I've been getting too attach to people really easily these days. Maybe it's because of my personality and how much I trust that person. I know trust is a huge thing in this world and for me, I easily trust people. Even if I lost trust in that person, I can still trust them. Lame to say, but it's true. Like for essiance, I recently started trusting this guy that I barely knew and we're just talking about some secrets here and there. When he's not around or not talking to me (like right now) I feel sad and lonely. I mean, I am not in love with the guy or like him in that way, but it's just that I always want someone there to talk with most of the time. Lame, I know but that's how I am. I might even end up like one of his ex that he told me about and how she's so clingy.
It might be the fact that I haven't had that special person in my life yet. Sure I had a few boyfriends, but they didn't last. Maybe I just want a life long best friend or maybe I feel left out since everyone now a days have a someone that they love except me and maybe a few other people. I wish, that I could meet someone that would lift me off of my feet and show me a bigger and better place.

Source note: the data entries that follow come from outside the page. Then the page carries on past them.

Calculated properties

Crystal & Symmetry & System & Theory & Remark & Result \\
\hline
AlHI2 adsorbed on Al3Sc(111) exposing both Al and Sc atoms & - & - & RPBE//rev-vdW-DF2 & the same calculation in rev-vdW-DF2 missed its lab check on binding energies; some starts fell apart, so it may be short-lived & harmonic free energy of adsorption at 10 Pa (200 °C) 0.07 eV; harmonic free energy of adsorption at 10 Pa (300 °C) 0.33 eV; harmonic free energy of adsorption at 10 Pa (400 °C) 0.58 eV \\
the reaction Ru(hfac)2(CO)2* → Ru(hfac)2(CO)* + CO* on Ru(0001) & - & hfac: hexafluoroacetylacetonate & optB88-vdW//rev-vdW-DF2 & the same calculation in rev-vdW-DF2 missed its lab check & activation barrier from the adsorbed reactant 0.38 eV; energy of the transition state relative to the gas-phase reactant -3.10 eV \\
electron-impact dissociative attachment of HfOCl2 gas forming HfOCl and Cl⁻ & - & - & ωB97M-V//ωB97X-D3(BJ) & not checked against measurements & thermochemical threshold energy at 0 K 1.45 eV \\
clean (100)-oriented TiN surface & - & intact adsorbed Si2H6, 0.86 nm⁻² coverage & r2SCAN on r2SCAN+rVV10 geometries & - & work function with the adsorbate 3.01 eV \\
zinc-blende SiGe & - & Si self-interstitial, an ordered alloy, charge +1, spin 1/2, about C1 symmetry, nucleus: Si with 5 Ge at 2.37 to 2.69 Å, 4.88 Å from the atom with the most spin & DD-PBE0 on HSE06 geometries & this charge is never the stable one; sensitive to the k-mesh; rough, as it's sensitive to the k-mesh; the isotropic part lacks core polarization & isotropic ²⁹Si hyperfine coupling a -18.5 MHz; axial ²⁹Si hyperfine coupling b (A∥ = a + 2b) -3.74 MHz \\
NiAl(110)/3C-SiC(111) CSL heterointerface (Si-terminated SiC) with interstitial F & - & one solute atom per 1.16 nm², with SiC strained 1.4% and -0.6% to fit a 10:14 surface-cell match at 10.9° rotation & r2SCAN & not checked against measurements; an idealized interface, with no sites tried inside the SiC & free-surface segregation energy from an interstitial site in bulk NiAl (negative if bound) (solute on the NiAl fracture surface) -3.86 eV \\
V_O defect in amorphous In-Ga-Zn oxide, In/Ga/Zn = 1/3/6 & - & E_F at CBM, ½O2 as reference state, 154-atom structure no. 4 & HISS & a learned potential made the glass; not checked against measurements; corrected for the glass's own relaxation & formation energy at the most stable site (charge +2) 3.80 eV \\
a single N adatom on bare ZrN(100) & - & - & transition-state theory on r2SCAN+rVV10 & this method missed its lab check on barriers; the program warned about an electronic state; the prefactor is assumed, and may be tenfold off & rate per path of hopping in the easiest direction (25 °C) 22 s⁻¹; rate per path of hopping in the easiest direction (100 °C) 5400 s⁻¹; rate per path of hopping in the easiest direction (250 °C) 3.2e+06 s⁻¹; rate per path of hopping in the easiest direction (400 °C) 1.2e+08 s⁻¹ \\
O interstitial in amorphous In2O3 & - & charge 0, as a peroxide ion, with O bonded to In at 2.23 Å, In at 2.31 Å, In at 2.49 Å, and O bonded to In at 2.16 Å, In at 2.43 Å & r2SCAN & a learned potential made the glass & O-O bond length 1.504 Å; highest harmonic wavenumber of the defect's atoms, with the host held 825 cm-1; mean Bader charge of that O -0.73 e \\
ScNi2Si2 & I4/mmm & (101) single crystal, in-plane transport perpendicular to [010], fully diffuse surface scattering (p = 0) & r2SCAN + a Boltzmann size-effect model & not checked against measurements; its bulk resistivity comes from a calculation that missed its lab check & square-wire resistivity at 295 K (5 nm wide) 24.5 μΩ cm; square-wire resistivity at 295 K (10 nm wide) 18.3 μΩ cm; square-wire resistivity at 295 K (20 nm wide) 15.2 μΩ cm \\
aqueous Ga(OH)2(H2O)-OSn(OH)3 & - & before any attack on the bond shown by the dash & B3LYP-D4/C-PCM & - & Ga-O distance (bond to the leaving group) 1.844 Å \\
Al(C2H5)2(acac) adsorbed on Al/Ni-terminated NiAl(110) & - & acac: acetylacetonate & optB88-vdW//rev-vdW-DF2 & the same calculation in rev-vdW-DF2 missed its lab check & adsorption energy (negative if bound) -1.14 eV; formation energy (against Al(s), CH4(g), H2O(g) and H2(g)) 4.70 eV \\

Maybe I do need to get out more and be less anti-social like he said. But I'm not that outgoing and I know that I am not the brightest star out there. I mean, I know that whole saying about friends coming and going, but who would actually be there for me when I need them the most? Most of the time, my friendships are always one sided and it feels like they are using me. Maybe it's the fact that I am too nice and such a push over.
I know this rant isn't really making sense right now because I keep jumping around, so I'll cut to the chase. I, Anniee, need a boyfriend and fast. I know that might sound a bit weird, but it's true. I really need know how it feels to have a boyfriend and not a just some stupid fling that would last a year. I just need a best friend of the opposite sex here with me because I cope better with guys than I do with girls. Weird, I know, but that is what I am used to.
Oh, and btw if you haven't noticed yet, yes I got myself a new mood theme. It's Tablo from Epik High this time. I might go back and use my Big Bang ones, but as for now I am using this one because I like it more and plus it's more complete. Of course, I did not make these mood themes, someone else did and I am just using it because I love Tablo as much as I adore Big Bang.
But on the brighter note; it is International Pancake Day. I got myself three free buttermilk pancakes with a side of scrambled eggs. I went with three other friends too, because they couldn't turn down free food and who can turn down IHOP? I know, I sure can't.